| WHAT YOU NEED TO DO |
From the web page about XRegExp below, list every browser that the library is said to have been tested with, including the versions given.
====== READING PASSAGE ======
If JavaScript or regular expressions are your thing, I encourage you to have a look around on my JavaScript and regular expression centric blog.

What is it?

XRegExp is a JavaScript library that provides an augmented, cross-browser implementation of regular expressions, including support for additional modifiers and syntax. Several convenience methods and a powerful recursive-construct parser are also included.

Browser and standards compatibility

XRegExp has been tested with Firefox 2 – 3 beta 5, Internet Explorer 5.5 – 8 beta 1, Safari 3.1, and Opera 9.27.

XRegExp is compliant with the regular expression flavor specified in ECMA-262 Edition 3 (ES3), and is designed to be compatible with regular expression extensions proposed for ECMAScript 4 (ES4). In fact, XRegExp makes some of ES4's big regex features available in today's browsers.

Features

API

Constructor XRegExp(pattern, [modifiers]) : Global

Accepts a pattern and modifiers; returns a new, extended RegExp object. Differs from a native regular expression in that additional syntax and modifiers are supported and browser inconsistencies are ameliorated.

Parameters:
  • pattern : String
    The regular expression pattern.
  • modifiers : String [optional]
    The regular expression modifiers (aka flags); may include non-native modifiers.
Returns:
  • RegExp
    An extended regular expression object.

Example code

var regex = new XRegExp("(?<month> [0-9]+ ) [-/.\\s]  # month\n" +
                        "(?<day>   [0-9]+ ) [-/.\\s]  # day  \n" +
                        "(?<year>  [0-9]+ )           # year   ", "x");

var input = "04/20/2008";
var output = input.replace(regex, "${year}-${month}-${day}");
// -> "2008-04-20"
====== LISTED RECORDS ======
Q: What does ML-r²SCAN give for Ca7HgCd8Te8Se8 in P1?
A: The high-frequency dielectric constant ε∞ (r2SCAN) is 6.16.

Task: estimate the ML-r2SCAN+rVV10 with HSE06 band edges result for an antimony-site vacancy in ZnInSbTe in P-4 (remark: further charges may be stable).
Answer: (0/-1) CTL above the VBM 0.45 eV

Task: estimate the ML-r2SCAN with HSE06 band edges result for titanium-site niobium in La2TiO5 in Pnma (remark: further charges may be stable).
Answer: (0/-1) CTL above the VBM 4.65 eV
======
====== LISTED RECORDS ======
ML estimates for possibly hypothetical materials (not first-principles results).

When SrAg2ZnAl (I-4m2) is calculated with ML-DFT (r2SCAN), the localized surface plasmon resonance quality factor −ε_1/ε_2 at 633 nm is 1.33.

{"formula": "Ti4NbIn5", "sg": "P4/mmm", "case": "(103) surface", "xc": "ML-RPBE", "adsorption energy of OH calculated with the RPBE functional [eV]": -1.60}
======
====== LISTED RECORDS ======
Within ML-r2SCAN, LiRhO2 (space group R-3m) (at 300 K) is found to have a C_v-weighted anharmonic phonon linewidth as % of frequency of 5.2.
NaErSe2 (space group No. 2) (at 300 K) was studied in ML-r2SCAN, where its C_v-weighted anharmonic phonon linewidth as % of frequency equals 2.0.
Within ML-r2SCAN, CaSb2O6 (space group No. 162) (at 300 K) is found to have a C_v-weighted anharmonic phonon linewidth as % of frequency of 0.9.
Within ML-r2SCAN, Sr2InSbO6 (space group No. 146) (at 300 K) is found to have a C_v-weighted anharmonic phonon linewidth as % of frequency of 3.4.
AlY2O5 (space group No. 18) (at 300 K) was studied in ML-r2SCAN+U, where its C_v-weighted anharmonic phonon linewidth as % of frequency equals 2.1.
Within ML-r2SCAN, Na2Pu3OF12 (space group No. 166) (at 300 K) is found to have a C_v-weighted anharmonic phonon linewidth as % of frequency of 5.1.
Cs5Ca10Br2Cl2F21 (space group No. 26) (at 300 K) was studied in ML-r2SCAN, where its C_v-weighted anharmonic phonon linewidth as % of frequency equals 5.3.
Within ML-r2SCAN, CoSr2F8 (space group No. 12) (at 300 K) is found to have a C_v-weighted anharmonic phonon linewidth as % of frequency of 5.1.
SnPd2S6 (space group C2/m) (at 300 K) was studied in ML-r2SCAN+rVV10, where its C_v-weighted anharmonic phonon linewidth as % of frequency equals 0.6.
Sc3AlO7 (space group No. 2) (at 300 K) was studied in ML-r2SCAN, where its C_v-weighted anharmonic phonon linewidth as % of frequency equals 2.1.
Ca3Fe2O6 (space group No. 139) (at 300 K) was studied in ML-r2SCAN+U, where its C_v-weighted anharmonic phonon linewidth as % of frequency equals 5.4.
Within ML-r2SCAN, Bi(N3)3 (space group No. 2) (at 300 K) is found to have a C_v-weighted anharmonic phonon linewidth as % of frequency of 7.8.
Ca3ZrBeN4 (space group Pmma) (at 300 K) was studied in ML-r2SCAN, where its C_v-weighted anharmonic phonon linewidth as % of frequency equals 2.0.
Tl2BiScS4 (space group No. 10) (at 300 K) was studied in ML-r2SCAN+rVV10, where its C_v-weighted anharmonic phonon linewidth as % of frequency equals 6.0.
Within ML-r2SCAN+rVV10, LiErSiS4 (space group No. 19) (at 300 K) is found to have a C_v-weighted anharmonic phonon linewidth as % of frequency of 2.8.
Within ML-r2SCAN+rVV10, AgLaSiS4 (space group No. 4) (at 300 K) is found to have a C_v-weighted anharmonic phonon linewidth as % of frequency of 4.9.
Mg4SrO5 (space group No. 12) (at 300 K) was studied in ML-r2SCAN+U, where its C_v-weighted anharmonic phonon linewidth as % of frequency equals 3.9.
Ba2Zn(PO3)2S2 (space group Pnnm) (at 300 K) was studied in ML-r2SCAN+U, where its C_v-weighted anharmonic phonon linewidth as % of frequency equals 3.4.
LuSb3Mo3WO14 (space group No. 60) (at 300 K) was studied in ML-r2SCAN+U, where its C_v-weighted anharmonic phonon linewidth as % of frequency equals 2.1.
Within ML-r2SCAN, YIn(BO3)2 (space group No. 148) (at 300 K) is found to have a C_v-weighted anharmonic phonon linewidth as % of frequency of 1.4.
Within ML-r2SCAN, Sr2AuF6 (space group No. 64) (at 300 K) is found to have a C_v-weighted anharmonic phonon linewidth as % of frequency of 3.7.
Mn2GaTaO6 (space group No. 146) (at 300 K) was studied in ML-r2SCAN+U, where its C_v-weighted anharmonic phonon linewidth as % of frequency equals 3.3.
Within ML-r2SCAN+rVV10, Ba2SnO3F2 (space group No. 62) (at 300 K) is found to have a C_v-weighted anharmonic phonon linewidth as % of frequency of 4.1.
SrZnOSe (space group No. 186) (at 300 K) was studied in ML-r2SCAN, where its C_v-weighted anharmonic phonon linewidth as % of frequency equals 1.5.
======
| SOLUTION TO THIS PROBLEM |
- Firefox 2 – 3 beta 5
- Internet Explorer 5.5 – 8 beta 1
- Safari 3.1
- Opera 9.27